William Mego (willmego) you mean two nominations? No, sorry! I'd like to fill the entire thing up with like 5 nominations myself. I'll always let people change their nominations as many times as they like right up to when I make the poll though, so if you change your mind, just post. Til then, I'll assume the Cave is your choice.

message 15: by Carl (new)

Carl | 287 comments Will wrote: "you mean two nominations? No, sorry! I'd like to fill the entire thing up with like 5 nominations myself. "
I was trying to get away with one. Oh well, The Cave it is.

message 16: by William (new)

William Mego (willmego) Well, if you're going to get more nominations in, you have about 12-14 hours or so to get them in. At the moment, we've got 5 books (7 listed, but two are changes by their nominators)
We've got:
The Wilderness. Samantha Harvey
Unaccustomed Earth
Paperboy: A Dysfunctional Novel
The Cave
AND we'll have TWO polls this month, so people will be able to cast votes for each pick, instead of the 2nd place book being the second pick. Unlike before, the polls will not be anonymous, to prevent people double voting for the same book. So if you're a person who nominated a book then didn't vote for your own book because somebody totally nominated something awesome, people COULD notice...and by the way, I've done that already, so you'll get no criticism from me anyway....and PS, no, I did vote for Blankets...so don't tell Mr. Rushdie I voted for Skippy....

message 17: by Mikela (last edited Mar 08, 2012 01:49AM) (new)

Mikela Sophia wrote: "I've read several but still think Midnight's Children is his best book."

That's okay too - you can switch the nomination. Just went onto our Listopia and took from there but either book works for me.

message 18: by Mikela (new)

Mikela Yikes, I think just deleted my post with the nomination of Shalimar the Clown. I'm really going to have to watch which buttons I hit as yesterday I deleted my 2012 book challenge, then when I signed up again accidently upped it by 20 books. Man, I think I'm losing it.

message 19: by Sophia (new)

Sophia Roberts | 1324 comments It happens. LOL!

message 20: by William (new)

William Mego (willmego) @Sophia - I've heard that, and desperately want to nominate it, but of course it's not 21st century, and considering the philosophical content in relation to the events occurring in India during the 80's and 90's it is very much a child of it's times...but Shalimar the Clown, which I, and now Mikela have nominated looks to be very much a child of our somewhat borderless and confusing times as well.

@Mikela - Oh man, yet another great nomination, I don't know what two I want to vote for now.

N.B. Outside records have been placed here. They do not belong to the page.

With r²SCAN, we obtain for Co2Pd3Pt3 [No. 69] a volume of 14.3 Å³/atom.
With LC-ωPBE, we obtain for Li2SiSSe2 [No. 44] a volume of 20.7 Å³/atom.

CaMnGa4 in Pmma
functional: r2SCAN
elastic constant (C44): 46.0 GPa
elastic constant (C55): 36.4 GPa
elastic constant (C66): 47.0 GPa

LaSc2In2 in P4/mbm
functional: r2SCAN
elastic constant (C11): 104 GPa
elastic constant (C12): 49.7 GPa
elastic constant (C13): 32.5 GPa
elastic constant (C33): 120 GPa
elastic constant (C44): 40.1 GPa
elastic constant (C66): 43.7 GPa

Calculations on MgCd2CoO4 (space group R3m) with MS2 (remark: not the ground state) yield a net spin moment of 0.37 μB per atom.
With DFT (PBE), we obtain for RbAgAu6S4 (space group Cm) a calculated E_gap of 0.95 eV.
Calculations on a sheet of TiSnSSe3 (uniaxial strain of +3% parallel to the shortest primitive vector) with LDA (VWN) yield an electronic DOS in a window of about ±0.2 eV centered on the Fermi energy of 0.274 states/eV per atom.
With AM05, we obtain for orthorhombic LiInSeTe (space group I212121) (+1.5% biaxial strain in (001), no Poisson relaxation) an effective mass of electrons of 0.21 m₀.
Calculations on a sheet of SiS2 (in the unit cell of GeS2) with DFT (PBEsol) yield a hole effective mass mh* harmonically averaged over directions of 0.709 m₀.
With DFT (PBE), we obtain for rhombohedral ScInO3 (space group R32) a V/N of 12.6 Å^3/atom.
Calculations on TiO2(B) (uniaxial [010] strain of +2.4%) with DFT (LDA) yield a hole effective mass mh* harmonically averaged over directions of 3.557 m₀, a strain energy of 5.394 meV per atom and a uniaxial tensile stress (negative in compression) of 6.268 GPa. In the lab, unstrained TiO2 (anatase, I41/amd) shows a hole mass of 0.8 m_e (298 K).
Calculations on hexagonal CO2 (space group P6222) with PET-MAD-S 1.6+D3(BJ) (machine-learned potential) yield a min. optical phonon freq. at Γ (imag. as negative) of -258.9 cm-1.
With PET-OMat-S (machine-learned potential), we obtain for cubic FeGa4 (space group Im-3m) a Poisson's ratio (Hill) of 0.281, a longitudinal sound speed in the polycrystalline material of 4.797 km/s, an aggregate shear-wave velocity VS of 2.649 km/s and an elastic-constant Debye temperature TD of 339.7 K.
Calculations on monoclinic In3Ag5O4 (space group C2/m) (at 3 GPa) with DFT (r2SCAN) yield an electronic DOS in a window of about ±0.4 eV centered on the Fermi energy of 0.265 states/eV per atom.
With PBE+D3(BJ), we obtain for monoclinic Ta2WMoS8 (space group Cm) a V/N of 18.1 Å^3/atom.
Calculations on CdZnTe2 (space group P-4m2) with PBE+D4 yield a V/N of 31.7 Å^3/atom.
With PBE+D3(BJ), we obtain for trigonal ordered In0.25Ga0.75Se (space group P3m1) (+2% (0001) biaxial strain) a unit-cell edge length a of 3.913 Å, a length of lattice vector c of 15.85 Å, a ρ of 5.057 g cm⁻³, an average nearest-neighbor distance of 2.532 Å, a shortest Ga–neighbor distance in the first coordination shell of 2.457 Å and a longest Ga bond length in the first coordination shell of 2.617 Å.
With DFT (r2SCAN), we obtain for rock-salt TiN (uniaxial [001] strain of -0.8%) an electronic DOS in a window of about ±0.2 eV centered on the Fermi energy of 0.394 states/eV per atom and an average Fermi velocity of 7.492 10⁵ m/s.
With PET-MAD-S 1.6 (machine-learned potential), we obtain for Cu15Al4 (space group P4/mmm) a V/N of 12.3 Å^3/atom.
Calculations on Mn2P2S3Se3 (space group Cm) (-1.5% biaxial strain in the (001) plane) with PBE0 yield a highest spin moment of any atom of 4.430 μ_B. Measurements on unstrained MnPS1.5Se1.5 (alloy, layered rhombohedral, MnPSe3 type, R-3) find an ordered moment of 4.37 μB (for Mn, 15 K, neutron magnetic PDF).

message 21: by William (new)

William Mego (willmego) ok, nominations closed! polls available at:
1st vote - http://www.goodreads.com/poll/show/62...

2nd vote - http://www.goodreads.com/poll/show/62...

message 22: by Sophia (last edited Mar 08, 2012 10:50AM) (new)

Sophia Roberts | 1324 comments @Will All is not lost!

A review in the Observer said 'Shalimar the Clown' ... is Rushdie's most engaging book since 'Midnight's Children'. It is a lament. It is a revenge story. It is a love story. And it is a warning - to Muslims and to secular pluralists alike. For so long a celebrant of post-colonial hybridity and diversity, of cultural fusion and mergings, Rushdie is here grappling imaginatively with the shock of 11 September 2001 and the wars that have followed. 'Everywhere was now a part of everywhere else,' he writes. 'Russia, America, London, Kashmir. Our lives, our stories, flowed into one another's.' This fine book reminds us that we forget this at our peril.

message 23: by Mikela (new)

Mikela I don't know about the rest of you but I'm feeling a panic attack coming on...too many books left to read that I'm dying to delve into and too few eyes or time to read them. Not sure how all you people with thousands of books on your "read shelf" do it. I'm going to have to find a book on speed reading...yikes...not another book!!